Gooseberry Corner off Claremont Street was situated in the district of Ballymacarret. A separate village on the banks of the Lagan, Ballymacarret only became part of Belfast in 1853. In 1865-66 Gooseberry Corner consisted of a few houses. Among its residents were Mrs Smilie and Jane Johnston washerwomen and Miss Clark, a dressmaker. James Fraser, Assistant County Surveyor, Co Down resided in Gooseberry Cottage.

My Lady’s Road

This road was developed from a lane known the Rookery Loanin. It was designed to prevent the Marchioness of Donegall from seeing the destitute poor of the Rookery, on her journeys from her home at Ormeau into Belfast. It runs from the Ravenhill Road onto the Woodstock Road.

Pipe Lane

This street got its name from the number of tobacco clay pipe makers living here, such as the Cunninghams and Dohertys.
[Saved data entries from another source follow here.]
{"formula": "beta-Si3N4", "sg": "P63/m", "case": "Mn on Si's site, charge +1, spin 1, about Cs symmetry", "xc": "HSE06 hybrid DFT", "net spin on all the Mn atoms [electrons]": 2.03, "net spin on all the N atoms [electrons]": -0.09, "net spin on all the Si atoms [electrons]": 0.06}
{"formula": "diamond cubic silicon", "sg": "Fd-3m", "case": "Mn_i, charge q = +1, electron spin 2, symmetry ≈ C_3v", "xc": "HSE06 hybrid DFT", "net spin on all the Mn atoms [electrons]": 3.76, "net spin on all the Si atoms [electrons]": 0.24}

Simulation summary

r2SCAN molecular dynamics predicts that a recoil event initiated on the nitrogen sublattice of AlN in No. 186 (wurtzite, coordinated by 4 Al, 192-atom supercell at 0 K, recoil direction about 3° from [10-10] and 59° from the direction to a bonded neighbor, impact parameter 0.5 Å with the Al atom 3.6 Å ahead, single trajectory at a recoil energy of 15.7 eV) has a ΔE_pot at 2.29 fs (relative to the pristine crystal) of 0.99 eV, a ΔE_pot at 3.83 fs (relative to the pristine crystal) of 2.32 eV, a ΔE_pot at 5.39 fs (relative to the pristine crystal) of 3.78 eV, a ΔE_pot at 7.88 fs (relative to the pristine crystal) of 5.80 eV, a ΔE_pot at 11.59 fs (relative to the pristine crystal) of 8.45 eV and a ΔE_pot at 17.26 fs (relative to the pristine crystal) of 11.24 eV. r2SCAN molecular dynamics gives a recoil event initiated on the carbon sublattice of SiC in No. 216 (primary knock-on atom with 4 bonds to Si, given 39.1 eV of kinetic energy along [0.32 -0.48 1], 26° from head-on with a bonded neighbor, aimed 0.8 Å wide of the Si atom 1.7 Å ahead, one 184-atom simulation at 0 K) a ΔE_pot at 2.25 fs (relative to the pristine crystal) of 5.52 eV, a ΔE_pot at 3.16 fs (relative to the pristine crystal) of 11.64 eV, a ΔE_pot at 5.16 fs (relative to the pristine crystal) of 18.50 eV, a ΔE_pot at 7.05 fs (relative to the pristine crystal) of 11.48 eV, a ΔE_pot at 10.97 fs (relative to the pristine crystal) of 13.39 eV and a ΔE_pot at 15.82 fs (relative to the pristine crystal) of 19.41 eV. r2SCAN gives a recoil event initiated on the silicon sublattice of Si in No. 227 (one simulation of a primary knock-on atom with 4 bonds to silicon, 0 K cell of 144 atoms, launched with 15.7 eV roughly 3° off [211] and 22° from head-on toward a bonded neighbor, launch line passing 0.9 Å from the silicon atom 2.2 Å ahead) (remark: not checked against measurements) a max. PE over trajectory frames (perfect lattice taken as zero) of 13.79 eV. PBEsol on r2SCAN geometries gives a recoil event initiated on the silicon sublattice of ordered Si0.5Ge0.5 in No. 216 (E_recoil = 10.9 eV, single run, T = 0 K, N = 144 atoms, CN = 4 (Ge), PKA direction [0.34 0.92 -1], 49° off the PKA→Ge bond vector, impact parameter b = 1.0 Å to Si 3.8 Å ahead) (remark: not checked against measurements) a max. PE over trajectory frames (perfect lattice taken as zero) of 7.70 eV. r2SCAN predicts that a recoil event initiated on the nitrogen sublattice of Si3N4 (β-Si3N4 structure, single trajectory of a PKA given 17.2 eV, initially on a threefold axis and coordinated by 3 Si, 182-atom supercell, T = 0 K, recoil direction [-0.01 0.26 -0.26 -1], 64° from the direction to a bonded neighbor, impact parameter 1.5 Å with the N atom 2.4 Å ahead) (remark: not checked against measurements) has a max. PE over trajectory frames (perfect lattice taken as zero) of 14.27 eV.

DFT results

We ran GGA-PBEsol on Rh3Sn (I4/mmm) and found that its D(E) averaged from about 0.4 eV below to about 0.4 eV above E$_{F}$ is 1.077 states/eV per atom.
When the (001) face of Ca$_{8}$PtIn$_{2}$ (C2/m) (13.5 Å thick film) is calculated with r²SCAN+SOC, the computed band gap E$_{g}$ is 0.00 eV.
We ran HSE on a $\mathrm{In_{Ga}}^{0}$ center (site 1 of 2) in InCu$_{3}$Ga$_{4}$O$_{8}$ (Pmm2) (simulation box of 32 atoms) and found that its computed gap between the highest occupied and lowest unoccupied levels is 0.000 eV.
We ran BEEF-vdW on ordered Al$_{0.25}$Ga$_{0.75}$SI (Cm) and found that its formation energy per atom is -0.80 eV per atom.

Q: What does r²SCAN + spin-orbit coupling give for electrons in ZrCoBi in F-43m (remark: The undoped crystal's own electrons and holes change the coefficient by 10 μV/K or more up to 10¹⁹ per cm³ at 900 K, and the second set's often at heavier doping and lower temperature too. Those values hang on the gap, and on giving electrons and holes the same relaxation time. HSE06 gives these bands a gap of 1.24 eV)?
A: The S (600 K, doping 1e+18 cm⁻³) is -756 μV K⁻¹, the S (600 K, doping 1e+19 cm⁻³) is -558 μV K⁻¹, the S (600 K, doping 1e+20 cm⁻³) is -360 μV K⁻¹ and the S (600 K, doping 1e+21 cm⁻³) is -168 μV K⁻¹.

Task: estimate the r²SCAN + spin-orbit coupling result for holes in PbMgLi2 in Fm-3m, no. 225 (remark: The undoped crystal's own electrons and holes change the coefficient by 10 μV/K or more up to 10²¹ per cm³ at 300 K, up to 10²¹ at 600 K and up to 10²¹ at 900 K, and the second set's often at heavier doping and lower temperature too. Those values hang on the overlap, and on giving electrons and holes the same relaxation time. r2SCAN can close a real gap. HSE06 gives these bands no gap).
Answer: S (600 K, doping 1e+18 cm⁻³) 3 μV K⁻¹, S (600 K, doping 1e+19 cm⁻³) 3 μV K⁻¹, S (600 K, doping 1e+20 cm⁻³) 3 μV K⁻¹ and S (600 K, doping 1e+21 cm⁻³) 3 μV K⁻¹

Task: estimate the r²SCAN + spin-orbit coupling result for electrons in CdZnTeSe in R3m.
Answer: S (600 K, doping 1e+18 cm⁻³) -308 μV K⁻¹, S (600 K, doping 1e+19 cm⁻³) -136 μV K⁻¹ and S (600 K, doping 1e+20 cm⁻³) -44 μV K⁻¹

Q: What does r²SCAN + spin-orbit coupling give for holes in 4H-SnS2?
A: The S (600 K, doping 1e+18 cm⁻³) is 787 μV K⁻¹, the S (600 K, doping 1e+19 cm⁻³) is 588 μV K⁻¹, the S (600 K, doping 1e+20 cm⁻³) is 391 μV K⁻¹ and the S (600 K, doping 1e+21 cm⁻³) is 202 μV K⁻¹.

The Hamiltons are listed as having a pipe manufacturing business here as early as 1819 right up to 1912. Pipe Lane is now Winetavern Street in central Belfast.

Mustard Street

Mustard Street ran from Royal Ave towards Carrick Hill, and consisted of 80 small houses. It was named after Richard Caldwell and Co. Flour and Mustard Factory. The street was demolished around 1890 and redeveloped mostly for commercial and industrial premises. It was then renamed Library Street after the recently opened Public Library at its corner.

Goose Lane

Goose Lane ran from Bridge Street towards the North Gate of Belfast town. Local farmers used to herd their flocks along this lane to graze at Point Fields. As the town expanded and developed the Lane’s name was changed to North Street. In the eighteenth century this was a very affluent area,the home of Belfast’s leading merchants and business men.

Pigtail Lane

In the early records Pigtail Lane is listed as running off Club Row in the Ballymacarret district, but in 1865 it is said to be off the Ballymacarret Road. In this year it is described in the Belfast Street Directory as ‘six small houses, principally occupied by weavers’. However, in the last record I can
find, that of 1870, only one weaver is still resident, Mary Jane Stewart, at number 8.

Hercules Street

Hercules Street is one of the oldest streets in Belfast, running from Hercules Place (now Castle Place) to North Street. It is thought the thoroughfare was named after Sir Hercules Langford, a prominent business man and ‘free Burgesse in the Corporation of Belfast’ in the seventeenth century. The street was mainly occupied by fleshers, now known as butchers, and as the animals were killed on the premises, it was probably not a very salubrious area. In 1880-81 the town council demolished Hercules Street and its neighbourhood, replacing it with a wide avenue stretching from Donegall Square to York Street. Around 4,000 people had to be rehomed in the process. This new boulevard was to reflect the growing civic pride of Belfast’s elite and was named Royal Avenue.

Hercules Place

Hercules Place at Castle Place was a smaller street but with a wider variety of occupants, though also mostly small business people. In 1850 James Whisker at No 33 was a victualler; Mary Ann Montgomery at No21 was a milliner and bonnet maker, while Mrs Hoy at No 17½ had an interesting
career as a leech importer.

Squeeze-gut Entry

In 1768 Fr Hugh O’Donnell, a native of Glenarm, rented a cramped property on a 31 year lease (the maximum allowed to Catholics at this time) in Mill Street in which to celebrate Mass. This was accessed via a narrow damp alley called Squeeze-gut Entry, which ran off College Court and faced
Marquis Street in the Castle Street area of Belfast.

Pepper-Hill Court

Built around the 1830’s this was a row of basic houses backing onto Carrick Hill. It was notable for its flight of steep stone steps leading to Birch Street. Rev. O’Hanlon in his book ‘Walks among the Poor of Belfast’ 1853 describes this area and its inhabitants in very disparaging terms. By 1870 the Court
had 19 occupants, mostly labourers. The last record of Pepper-Hill Court is in 1894 when it is just listed as ‘a number of small houses’.

Lettuce Hill

Lettuce Hill was probably named after Letitia, Countess of Donegall. This was a narrow street of sixty small houses, off Barrack Street. Although most of the inhabitants are unnamed, we know in 1861 Michael Long, a shoemaker lived at No 34 and John Henry, a bone dealer lived at No 19. The street was demolished in the early twentieth century and replaced with John Street.